REQUIREMENT 1 =>
Say whether each statement agrees with the RegrSlope text below. Answer yes or no and quote the deciding words.
(a) The arguments can be cast implicitly.
(b) A pair is still processed when only one of its two values is null.
(c) The function preserves partitioning.
REQUIREMENT 2 =>
List by name all the cases that the RegrSlope text gives under "Edge Cases".
REQUIREMENT 3 =>
Answer these questions from the RegrSlope text.
(a) Which argument is the dependent variable?
(b) What ratio gives the slope?
(c) Which other regression functions are named under "See Also"?

PASSAGE =>
= Beginning of Section =

Skip to content

RegrSlope

Overview

RegrSlope is a declarative aggregate expression that calculates the slope of the least-squares fit linear equation for non-null pairs of dependent and independent variables. It computes the regression slope using the ratio of population covariance to population variance of the independent variable.

Syntax

REGR_SLOPE(y, x)
// DataFrame API
df.agg(expr("regr_slope(y_column, x_column)"))

Arguments

Argument Type Description
left (y) DoubleType The dependent variable (y-values) for regression calculation
right (x) DoubleType The independent variable (x-values) for regression calculation

Return Type

DoubleType - Returns a double precision floating point number representing the slope, or null if the variance of x is zero.

Supported Data Types

  • Input: Both arguments must be DoubleType (implicit casting is supported via ImplicitCastInputTypes)
  • Output: DoubleType

Algorithm

  • Maintains internal state using CovPopulation for computing covariance between x and y variables
  • Maintains internal state using VariancePop for computing population variance of x variable
  • Only processes pairs where both x and y values are non-null
  • Calculates slope as the ratio: covariance(x,y) / variance(x)
  • Returns null when variance of x equals zero (vertical line case)

Partitioning Behavior

As a declarative aggregate function:

  • Requires shuffle operations to collect data across partitions for final aggregation
  • Does not preserve partitioning since it produces a single aggregate result
  • Uses merge expressions to combine partial aggregates from different partitions

Edge Cases

  • Null handling: Ignores pairs where either x or y is null; maintains previous buffer state for such pairs
  • Zero variance: Returns null when the variance of x is zero (all x values are identical)
  • Empty input: Returns null when no valid (non-null) pairs are available
  • Numerical stability: Inherits numerical behavior from underlying CovPopulation and VariancePop implementations

Code Generation

This is a DeclarativeAggregate expression, which means it supports Catalyst's code generation (Tungsten) by expressing computation through other expressions rather than custom imperative code.

Examples

-- Calculate regression slope for sales vs advertising spend
SELECT REGR_SLOPE(sales, advertising_spend) as slope
FROM sales_data;

-- Group by region to get slope per region  
SELECT region, REGR_SLOPE(sales, advertising_spend) as slope
FROM sales_data 
GROUP BY region;
// DataFrame API usage
import org.apache.spark.sql.functions._

df.agg(expr("regr_slope(sales, advertising_spend)").alias("slope"))

// With grouping
df.groupBy("region")
  .agg(expr("regr_slope(sales, advertising_spend)").alias("slope"))

See Also

  • CovPopulation - Used internally for covariance calculation
  • VariancePop - Used internally for variance calculation
  • Other regression functions: regr_intercept, regr_r2, regr_count
  • Linear regression statistical functions

= End of Section =

MATERIAL PROVIDED =>
= Beginning of Section =

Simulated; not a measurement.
{"formula": "MnGa2Se4", "space_group": "I-4", "property": "dielectric response", "method": {"name": "r²SCAN finite displacements for the vibrations and the Born charges, by forces and Berry phases, and PBEsol+U (U = 3.9 eV on Mn) perturbation theory for the electronic permittivity, at 0 K, in its magnetic order and averaged over that order's domains", "program": "dft", "known_error": "In our tests on magnetic insulators, nearly all with a U, PBEsol's electronic permittivity on its own structures was typically 17% above the measured one (17 crystals, whose mean errors ran from 5 to 40%), and in CrN, where it stood in as it does here, both permittivities were about 35% above those of one measured film."}, "notes": ["The indices and the reflectance, at normal incidence, hold well below the gap and above the vibrations, and the polarisability is by Clausius and Mossotti's relation. A single permittivity is a mean over directions, and the single index and the reflectance follow from the mean electronic permittivity. The principal indices are listed lowest first, and the birefringence is their spread.", "Tensors have x along a and y in the plane of a and b, and a Born tensor is that of the atom at its site's listed position, with a row for each direction of the field. An element's sites are numbered in the structure's order.", "The listed frequencies are harmonic, at Γ and transverse, with each degenerate set given once. Stability away from Γ wasn't calculated.", "The static permittivity is for a cell that keeps its shape, so it leaves out any part from a piezoelectric strain.", "The remaining notes are on the crystal's structure and ground state.", "r²SCAN can choose the wrong magnetic order, or give one to a crystal that really has none."], "caution": "Some of these results are doubtful; see the notes after them.", "values": {"static_permittivity": 10.0, "electronic_permittivity": 7.16, "ionic_permittivity": 2.88, "refractive_index": 2.68, "principal_refractive_indices": [2.658, 2.658, 2.71], "birefringence": 0.051, "reflectance_below_the_gap": 0.208, "electronic_polarisability_Å3_per_formula_unit": 28.3, "static_permittivity_tensor": [[9.75, 0, 0], [0, 9.75, 0], [0, 0, 10.6]], "electronic_permittivity_tensor": [[7.07, 0, 0], [0, 7.07, 0], [0, 0, 7.34]], "born_charges_e": [{"site": "Mn", "mean": 1.93, "tensor": [[2.09, -0.35, 0], [0.35, 2.09, 0], [0, 0, 1.61]]}, {"site": "Ga1", "mean": 2.66, "tensor": [[2.69, 0.59, 0], [-0.59, 2.69, 0], [0, 0, 2.59]]}, {"site": "Ga2", "mean": 2.64, "tensor": [[2.43, -0.31, 0], [0.31, 2.43, 0], [0, 0, 3.06]]}, {"site": "Se", "mean": -1.81, "tensor": [[-1.94, -0.39, -0.46], [-0.42, -1.67, 0.42], [-0.47, 0.32, -1.81]]}], "infrared_active_frequencies_cm-1": [76, 92, 103, 119, 209, 221, 224, 233, 245, 247], "permittivity_that_each_adds": [0.13, 0.05, 0.07, 0.29, 0.39, 0.59, 0.02, 0.85, 0.34, 0.14], "other_optical_frequencies_cm-1": [132, 178, 201], "highest_polar_longitudinal_frequency_cm-1": 270}, "measured": ["Measured: highest zone-centre phonon 255.3 cm⁻¹ (single crystal, 295 K, polarised Raman)."], "structure": {"cell": {"a": 5.701, "c": 10.848}, "sites": [["Mn", "2a", 0, 0, 0], ["Ga", "2b", 0, 0, 0.5], ["Ga", "2c", 0, 0.5, 0.25], ["Se", "8g", 0.2346, 0.2466, 0.6335]], "relaxed_in": "r²SCAN", "starting_structure": "a measured one from the Crystallography Open Database"}, "ground_state": {"method": "r²SCAN", "program": "dft", "energy_above_hull_meV_per_atom": 0, "magnetic_order": "antiferromagnetic"}, "notes_on_the_results": {"notes": ["Perturbation theory here doesn't take r²SCAN with spin, so the electronic permittivity is PBEsol+U's, on the same structure. HSE06 gave no electronic permittivity. The response to a field didn't converge with the k-points of our usual mesh, and no finer one was run. So PBEsol stood in for HSE06, with a U of 3.9 eV on Mn. In our tests PBEsol+U's value was 8 to 34% above HSE06's in seven magnets, and 81% in one with a narrow gap, so it doesn't compare well with another crystal's in HSE06.", "Of the 2.88 that the ions add to the mean permittivity, 0.85 comes from the vibration at 233 cm⁻¹ (kinetic energy 50% Se and 49% Ga), 0.59 from that at 221 cm⁻¹ (58% Se and 34% Ga) and 0.39 from that at 209 cm⁻¹ (63% Mn and 32% Se). The lowest vibration that adds 0.1 or more is at 76 cm⁻¹ (69% Se, 19% Mn and 12% Ga), and adds 0.13. The polar vibrations' mean frequency, weighted by what each adds and taken over inverse squares, is 168 cm⁻¹.", "The lowest optical vibration's kinetic energy is 69% Se, 19% Mn and 12% Ga, and the highest one's 57% Ga and 43% Se.", "For comparison, the crystal was relaxed again and calculated wholly in PBEsol, with a U of 3.9 eV on Mn. Its volume there is 1.8% smaller. That gives a mean electronic permittivity of 7.35 and a static one of 10.2, with the lowest vibration at 72 cm⁻¹. That relaxation, and any run in PBEsol with phonons or Berry phases, count in this record's times, but not in its values.", "A separate calculation in HSE06, on the structure that is given, and free to go on to a finer k-mesh, gave a mean electronic permittivity of 6.13.", "The remaining notes are on the crystal's structure and ground state.", "Without a U, the gap in r²SCAN of a compound with moments on an open d shell can be several times too narrow."]}, "run_times": {"this_property": ["r²SCAN finite-difference Γ-point phonons with their ground state (14 atoms, 60 k-points, spin-polarised): 20 min on 16 vCPUs (AMD EPYC).", "r²SCAN single point with Berry-phase polarisation, 43 runs (14 atoms, 75 k-points, spin-polarised): 97 s to 5.5 min each on 16 vCPUs, summing to 87 min.", "HSE06 single point (14 atoms, 18 k-points, spin-polarised): 4.1 min on 16 vCPUs (AMD EPYC).", "HSE06 DFPT permittivity and Born charges with their ground state (14 atoms, 18 k-points, spin-polarised): 15 min on 32 vCPUs (AMD EPYC).", "PBEsol+U single point (14 atoms, 32 k-points, spin-polarised): 76 s on 4 vCPUs (Intel Xeon).", "PBEsol+U single point, 2 runs (14 atoms, 126 k-points, spin-polarised): 33 to 45 s each on 16 vCPUs (AMD EPYC).", "PBEsol+U single point with band energies, 4 runs (14 atoms, 126 k-points, spin-polarised): from 43 s (bands at 29 k-points) to 1.9 min (bands at 115 k-points) on 16 vCPUs (AMD EPYC), summing to 4.7 min.", "PBEsol+U DFPT permittivity and Born charges with their ground state (14 atoms, 18 k-points, spin-polarised): 78 s on 16 vCPUs (AMD EPYC).", "PBEsol+U DFPT permittivity and Born charges with their ground state (14 atoms, 60 k-points, 480-point k-mesh for the field's response in a reduced basis, spin-polarised): 15 min on 32 vCPUs (Intel Xeon).", "PBEsol+U relaxation (14 atoms, 32 k-points, spin-polarised, 4 steps): 52 s on 16 vCPUs (AMD EPYC).", "PBEsol+U DFPT Γ-point phonons, permittivity and Born charges with their ground state (14 atoms, 60 k-points, spin-polarised): 60 min on 16 vCPUs (AMD EPYC).", "Together these used 64 vCPU-hours."]}}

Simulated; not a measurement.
{"formula": "K3MnCrO8", "space_group": "R3m", "property": "point defect", "of": {"defect": "Ba on K's site", "site": ["K", "3a", 0, 0, 0.1935]}, "method": {"name": "HSE06 supercell at one k-point, with the atoms held where r²SCAN left them after a search in PBEsol, and corrected for its size", "program": "VASP 6.6.1, with our DFT code for the band gap and the permittivities, and pydefect 0.10.1 for the correction"}, "notes": ["Charges from +1 to −1 were calculated, in a supercell of 52 atoms whose images lie 9.7 Å apart. There, at one mean-value k-point, away from Γ, VASP relaxed twelve defect structures with PBEsol, and then, with r²SCAN, the best at each charge that the defect held. A relaxation stops, often at its first step in the second functional, once it is predicted to gain under 4 meV more in the first or 8 meV in the second, and that gain is counted. One that runs out of steps may have up to 50 meV left. The size correction (after Kumagai and Oba) uses a static permittivity of 5.7 to 8.5 by axis. Of three sites it is on the one that is lowest at a charge of +1, by 0.11 and 0.15 eV in PBEsol. Its other charges were started only there, and on another site its levels may differ.", "Only the nearest neighbours are listed, so longer bonds may be left out."], "caution": "Some of these results are doubtful; see the notes after them.", "values": {"host_band_gap_eV": 2.05, "stable_charges": [1, 0], "further_charges_may_be_stable": true, "transition_levels": [{"charges": "+1/0", "above_valence_band_eV": 1.08, "below_conduction_band_eV": 0.97}]}, "structure": {"cell": {"a": 5.755, "c": 21.16}, "sites": [["K", "3a", 0, 0, 0], ["K", "3a", 0, 0, 0.1935], ["K", "3a", 0, 0, 0.4054], ["Mn", "3a", 0, 0, 0.6066], ["Cr", "3a", 0, 0, 0.7921], ["O", "3a", 0, 0, 0.5316], ["O", "3a", 0, 0, 0.8696], ["O", "9b", 0.1547, 0.8453, 0.7653], ["O", "9b", 0.1821, 0.8179, 0.2984]], "relaxed_in": "r²SCAN", "starting_structure": "a calculated one from the Materials Project"}, "ground_state": {"method": "r²SCAN", "program": "our DFT code", "energy_above_hull_meV_per_atom": 8, "magnetic_order": "none"}, "notes_on_the_results": {"notes": ["VASP then ran HSE06 on two of the defect's structures and on the perfect cell, with the atoms held. Those are the states that were stable in r²SCAN or might become so, and the hybrid hasn't tested any other charge. The valence-band top is the perfect cell's highest level, moved by r²SCAN's step from its k-point to the true top, and the gap of 2.1 eV is HSE06's by our DFT code.", "As the Fermi level rises through the gap, the defect's charge goes from +1 to 0. (+1/0) lies 1.08 eV above the valence-band top and 0.97 eV below the conduction-band bottom. No negative state was found to be stable in the gap (but no starting structure put a second electron into the first one's distortion).", "Counting from the valence-band top, the study from r²SCAN's energies, in the same gap, has (+1/0) at 0.68 eV. That study's energy at a charge of 0 isn't plain r²SCAN's, whose self-interaction tends to spread a carrier. The trapped electron's energy is taken from its orbital, as calculated in the same structure without that carrier.", "At a charge of +1, it has 12 O at 2.68 to 3.16 Å, where K had 9 O at 2.68 to 3.32 Å. At a charge of 0, with one unpaired electron and 93% of the atoms' spin on one Mn, it has 12 O at 2.72 to 3.27 Å, where K had 8 O at 2.68 to 3.32 Å.", "At a charge of 0, HSE06 leaves a force of 0.9 eV/Å, net of any in the perfect cell, on an atom, so that state might gain up to some tenths of an eV by relaxing. With self-interaction taken out, the study in r²SCAN traps an electron 1.37 eV from the conduction-band bottom, at a charge of 0. Methods can differ by half an eV or more on such a carrier, even on one structure.", "At a charge of −1 the extra electrons spread widely from each of the search's usual starting structures that settled in PBEsol, whose conduction band lies too low. A DX centre isn't ruled out.", "The remaining notes are on the crystal's structure and ground state.", "At its size, the gap in r²SCAN is typically 20 to 40% too narrow, by our tests, and can be under half the real one."], "on_the_method": {"known_error": "Twenty donors' levels were 0.13 eV from measured ones on average, but the eight deeper than 0.1 eV were 0.3 off and the worst 1.2."}}, "run_times": {"this_property": ["Our DFT code, r²SCAN single point (13 atoms, 4×4×4 k-mesh): 12 s on 4 vCPUs (Intel Xeon).", "Our DFT code, HSE06 single point with band energies (13 atoms, 108 k-points, bands at 2 k-points): 93 s on 16 vCPUs (Intel Xeon).", "Our DFT code, r²SCAN single point with band energies (13 atoms, 108 k-points, bands at 4 k-points): 18 s on 4 vCPUs (Intel Xeon).", "Our DFT code, r²SCAN DFPT Γ-point phonons, permittivity and Born charges with their ground state (13 atoms, 128 k-points, further k-points of its own for the field's response): 52 s on 16 vCPUs (AMD EPYC).", "pydefect, finite-size charge corrections, 16 runs: 1 to 3 s each on 4 vCPUs, summing to 32 s.", "Its runs, timed or not, include those on the perfect crystal, and the semilocal search for the defect's structures."]}}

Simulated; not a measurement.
{"formula": "Co2NiPtN", "space_group": "P4/mmm", "property": "relaxed structure and formation energy", "method": {"name": "r²SCAN", "program": "our DFT code", "known_error": "On magnetic metals in our tests, it missed measured formation enthalpies by 0.08 eV per atom and volumes by 2% on average. Its competing phases and elements may have used any of our builds. Put on one zero, their energies agreed within 0.13 meV per atom in nine of ten, but about one magnetic run in fifty ended in another state."}, "notes": ["A learned potential took the relaxation's first steps, and DFT finished it. No distortion of lower symmetry was looked for, except any that an order of spins or orbitals brings, so the crystal may be unstable against one.", "The values with spin–orbit coupling rest on a further run, with no atom moved and the spins started along c. All the others leave it out. In our tests on six compounds, our DFT code and VASP differed by 0.01 eV per atom on average in the coupling's effect on the formation energy.", "The hull is built from a list of measured and predicted phases of these elements, in the same method. Most of those were relaxed by a learned potential and then loosely by DFT, which in a few left the potential's cell as it was.", "In our tests the cohesive energies of 22 transition metals missed by 0.4 eV per atom on average, and a compound carries its elements' errors in proportion.", "The states at the Fermi level are averaged over about 0.1 eV.", "Our list of phases has no other structure of this formula, so none was compared.", "r²SCAN can give a metal moments that are too large, or that the real one lacks, and can choose the wrong order."], "values": {"formation_energy_eV_per_atom": -0.022, "energy_above_hull_meV_per_atom": 75, "cohesive_energy_eV_per_atom": 4.94, "band_gap_eV": 0.0, "states_at_fermi_level_per_eV_per_atom": 0.83, "unenhanced_sommerfeld_coefficient_mJ_per_K2_per_mol_of_atoms": 1.95, "density_g_per_cm3": 11.73, "volume_Å3_per_atom": 10.92, "magnetic_order": "ferromagnetic", "kind_of_order_is_decided_in_this_method": true, "net_moment_μB_per_formula_unit": 4.54, "formation_energy_with_spin_orbit_eV_per_atom": -0.01, "band_gap_with_spin_orbit_eV": 0.0, "states_at_fermi_level_with_spin_orbit_per_eV_per_atom": 0.87, "dimensions_of_bonding": 3, "is_polar": false, "nearest_neighbours_Å": {"Co–N": 1.89, "Ni–N": 1.92, "Ni–Pt": 2.67}, "neighbours": {"Co": "2 N at 1.89 Å (180° apart), 4 Co at 2.67 Å, 4 Ni at 2.69 Å and 4 Pt at 2.69 Å", "Ni": "2 N at 1.92 Å (180° apart), 4 Pt at 2.67 Å and 8 Co at 2.69 Å", "Pt": "4 Ni at 2.67 Å and 8 Co at 2.69 Å [cuboctahedron]", "N": "4 Co at 1.89 Å and 2 Ni at 1.92 Å [NCo₄Ni₂ octahedron]"}, "shortest_distances_of_other_pairs_Å": {"Ni–Ni": 3.77, "Pt–Pt": 3.77}, "lowest_mixture_of_other_formulas": [{"formula": "Co2NiPt", "space_group": "Cmcm", "share_of_atoms": 0.8, "formation_energy_eV_per_atom": -0.117, "structure_is_from": "our own calculations"}, {"formula": "N2", "space_group": "Pa-3", "share_of_atoms": 0.2, "formation_energy_eV_per_atom": -0.016, "structure_is_from": "the Materials Project"}], "energy_above_that_mixture_meV_per_atom": 75}, "structure": {"cell": {"a": 3.773, "c": 3.834}, "sites": [["Co", "2e", 0, 0.5, 0.5], ["Ni", "1a", 0, 0, 0], ["Pt", "1c", 0.5, 0.5, 0], ["N", "1b", 0, 0, 0.5]], "relaxed_in": "r²SCAN", "before_relaxation": {"source": "a calculated one from the Alexandria database", "space_group": "P4/mmm", "cell": {"a": 3.784, "c": 3.855}, "sites": [["Co", "2e", 0, 0.5, 0.5], ["Ni", "1a", 0, 0, 0], ["Pt", "1c", 0.5, 0.5, 0], ["N", "1b", 0, 0, 0.5]]}}, "notes_on_the_results": {"notes": ["The formation energy is relative to ferromagnetic fcc Co (lower in r²SCAN than its usual form), ferromagnetic fcc Ni, fcc Pt and N₂ molecules."]}, "run_times": {"relaxation_and_ground_state": ["The learned potential PET-OMat, first guess at the structure, which DFT may not use (5 atoms): 7 s on 4 vCPUs (Intel Xeon).", "Our DFT code, r²SCAN single point, 17 runs: from 6 s (5 atoms, 588 k-points, light settings) to 71 s (10 atoms, 784 k-points, spin-polarised) on 4 vCPUs, summing to 4.8 min.", "Our DFT code, r²SCAN single point, 3 runs (20 atoms, spin-polarised): from 12 s (192 k-points, light settings) to 30 s (392 k-points) on 16 vCPUs, summing to 62 s.", "Our DFT code, r²SCAN relaxation (5 atoms, 686 k-points, spin-polarised, 7 steps): 20 s on 4 vCPUs (AMD EPYC).", "Our DFT code, r²SCAN relaxation, 3 runs (spin-polarised): from 13 s (5 atoms, 686 k-points, 6 steps) to 83 s (20 atoms, 196 k-points, 11 steps) on 16 vCPUs, summing to 1.9 min.", "Our DFT code, r²SCAN single point with band energies (5 atoms, 1,568 k-points, bands at 322 k-points, spin-polarised): 8 s on 16 vCPUs (AMD EPYC).", "Our DFT code, r²SCAN single point with density of states (5 atoms, 384 k-points, 3,072-point k-mesh for the density of states, spin-polarised): 26 s on 4 vCPUs (Intel Xeon).", "Our DFT code, r²SCAN+SOC single point with density of states (5 atoms, 384 k-points, 3,072-point k-mesh for the density of states): 16 s on 16 vCPUs (AMD EPYC).", "Together these used 76 vCPU-minutes."]}}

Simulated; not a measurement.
{"formula": "SrPaNb2O8", "space_group": "I-4", "property": "relaxed structure and formation energy", "method": {"name": "r²SCAN", "program": "dft", "known_error": "On compounds of Pa to Cm in our tests, with or without rVV10, it missed over 50 measured formation enthalpies by 0.07 to 0.08 eV per atom and 147 volumes by 2.2% on average. Its competing phases and elements may have used any of our builds. Put on one zero, their energies agreed within 0.13 meV per atom in nine of ten, but about one magnetic run in fifty ended in another state."}, "notes": ["A learned potential took the relaxation's first steps, and DFT finished it. No distortion of lower symmetry was looked for, except any that an order of spins or orbitals brings, so the crystal may be unstable against one.", "The values with spin–orbit coupling rest on a further run, with no atom moved and the spins started along c. All the others leave it out. With Pa to Cm we haven't tested the coupling's effect on the formation energy against measurement, and it can differ much between functionals and between programs.", "The hull is built from a list of measured and predicted phases of these elements, in the same method. Most of those were relaxed by a learned potential and then loosely by DFT, which in a few left the potential's cell as it was.", "In our tests the cohesive energies of 22 transition metals missed by 0.4 eV per atom on average, and a compound carries its elements' errors in proportion.", "In our tests the cohesive energies of Th to Cm missed by up to 1 eV per atom.", "A label such as Nb1 counts that element's sites, in the structure's order.", "Our list of phases has no other structure of this formula, so none was compared.", "Few compounds of Pa have been made, so a missing competing phase is likelier than usual.", "A partly filled 5f shell has several states in r²SCAN, and a calculation can end in one that is up to 0.1 eV per atom above the lowest, with another gap and another ranking of the magnetic orders.", "The moments on protactinium are the spins alone, without the orbital moment, which opposes the spin and is usually as large or larger. The real moments on protactinium, and their order, may be quite different, or they may vanish.", "Protactinium has no stable isotope, so this crystal is radioactive.", "Its gap is called direct or indirect in the zone of the magnetic cell, which is twice as large as the crystal's primitive cell and folds its bands. r²SCAN puts the filled 5f levels of protactinium too high and the empty ones too low, so the real gap may be much wider than r²SCAN's, as it was by 1.5 to 2 eV in our tests of three dioxides.", "With spin–orbit coupling a gap in r²SCAN is usually too narrow, so it needn't be nearer the real one than the gap without.", "r²SCAN can choose the wrong magnetic order, or give one to a crystal that really has none."], "structure": {"cell": {"a": 5.343, "c": 11.432}, "sites": [["Sr", "2a", 0, 0, 0], ["Pa", "2c", 0, 0.5, 0.25], ["Nb", "2b", 0, 0, 0.5], ["Nb", "2d", 0, 0.5, 0.75], ["O", "8g", 0.156, 0.2446, 0.4084], ["O", "8g", 0.1786, 0.7449, 0.8316]], "relaxed_in": "r²SCAN", "before_relaxation": {"source": "a calculated one from the Alexandria database", "space_group": "I-4", "cell": {"a": 5.367, "c": 11.558}, "sites": [["Sr", "2a", 0, 0, 0], ["Pa", "2c", 0, 0.5, 0.25], ["Nb", "2b", 0, 0, 0.5], ["Nb", "2d", 0, 0.5, 0.75], ["O", "8g", 0.1587, 0.2461, 0.4077], ["O", "8g", 0.1864, 0.754, 0.8288]]}}, "values": {"formation_energy_eV_per_atom": -3.266, "energy_above_hull_meV_per_atom": 56, "cohesive_energy_eV_per_atom": 6.91, "band_gap_eV": 0.64, "gap_is_direct": false, "least_direct_gap_eV": 0.67, "density_g_per_cm3": 6.44, "volume_Å3_per_atom": 13.6, "magnetic_order": "antiferromagnetic", "kind_of_order_is_decided_in_this_method": true, "net_moment_μB_per_formula_unit": 0.0, "formation_energy_with_spin_orbit_eV_per_atom": -3.266, "band_gap_with_spin_orbit_eV": 0.45, "dimensions_of_bonding": 3, "is_polar": false, "nearest_neighbours_Å": {"Nb–O": 1.87, "Pa–O": 2.38, "Sr–O": 2.52}, "neighbours": {"Sr": "8 O (4 at 2.52 and 4 at 2.54 Å) [SrO₈ triangular dodecahedron]", "Pa": "8 O (4 at 2.38 and 4 at 2.42 Å) [PaO₈ triangular dodecahedron]", "Nb1": "4 O at 1.87 Å [NbO₄ tetrahedron]", "Nb2": "4 O at 1.87 Å [NbO₄ tetrahedron, angles 104 to 120°]", "O1": "1 Nb at 1.87 Å, 1 Pa at 2.42 Å and 1 Sr at 2.52 Å", "O2": "1 Nb at 1.87 Å, 1 Pa at 2.38 Å and 1 Sr at 2.54 Å"}, "shortest_distances_of_other_pairs_Å": {"Sr–Nb": 3.78, "Pa–Nb": 3.78, "Sr–Pa": 3.91, "Nb–Nb": 3.91}, "lowest_mixture_of_other_formulas": [{"formula": "SrNb2O6", "space_group": "P2_1/c", "share_of_atoms": 0.375, "formation_energy_eV_per_atom": -3.131, "structure_is_from": "the Materials Project"}, {"formula": "SrPa2O6", "space_group": "C2/m", "share_of_atoms": 0.375, "formation_energy_eV_per_atom": -3.865, "structure_is_from": "our own calculations"}, {"formula": "NbO2", "space_group": "I4_1/a", "share_of_atoms": 0.25, "formation_energy_eV_per_atom": -2.793, "structure_is_from": "the Materials Project"}], "energy_above_that_mixture_meV_per_atom": 56}, "notes_on_the_results": {"notes": ["Through its 8 O, Sr shares edges with 4 Pa, and corners with 8 Nb. Through its 8 O, Pa shares edges with 4 Sr, and corners with 8 Nb. Through its 4 O, each Nb shares corners with 4 Sr and 4 Pa.", "The formation energy is relative to fcc Sr (ferromagnetic in r²SCAN, unlike the real metal; the moments lower that metal by about 8 meV per Sr atom), tetragonal Pa, bcc Nb and O₂ molecules.", "Spin–orbit coupling changes the gap by at most a third, and on average narrows the direct gaps by under a third of the least one, so the bands are taken not to be inverted by it."]}, "run_times": {"relaxation_and_ground_state": ["The learned potential PET-MAD, first guess at the structure, which DFT may not use (12 atoms): 20 s on 4 vCPUs (AMD EPYC).", "r²SCAN single point, 6 runs (12 atoms): from 8 s (75 k-points, light settings) to 38 s (245 k-points, spin-polarised) on 4 vCPUs (Intel Xeon), summing to 2.1 min.", "r²SCAN single point, 4 runs (24 atoms, spin-polarised): from 9 s (64 k-points, light settings) to 57 s (128 k-points) on 16 vCPUs, summing to 2.9 min.", "r²SCAN relaxation (12 atoms, 128 k-points, spin-polarised, 6 steps): 18 s on 16 vCPUs (Intel Xeon).", "r²SCAN single point with band energies, 4 runs (24 atoms, spin-polarised): from 24 s (45 k-points, bands at 13 k-points) to 2.1 min (128 k-points, bands at 115 k-points) on 16 vCPUs (Intel Xeon), summing to 5.2 min.", "r²SCAN+SOC single point with band energies, 2 runs (24 atoms, 45 k-points): 49 s (bands at 13 k-points) and 1.8 min (with a search for the band edges over many further k-points) on 16 vCPUs (Intel Xeon).", "Together these used 3.1 vCPU-hours."]}}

= End of Section =

YOUR SOLUTION 1 =>
(a) Yes: "implicit casting is supported via ImplicitCastInputTypes"
(b) No: "Only processes pairs where both x and y values are non-null"
(c) No: "Does not preserve partitioning since it produces a single aggregate result"

YOUR SOLUTION 2 =>
- Null handling
- Zero variance
- Empty input
- Numerical stability

YOUR SOLUTION 3 =>
(a) The left argument, y.
(b) covariance(x,y) / variance(x).
(c) regr_intercept, regr_r2 and regr_count.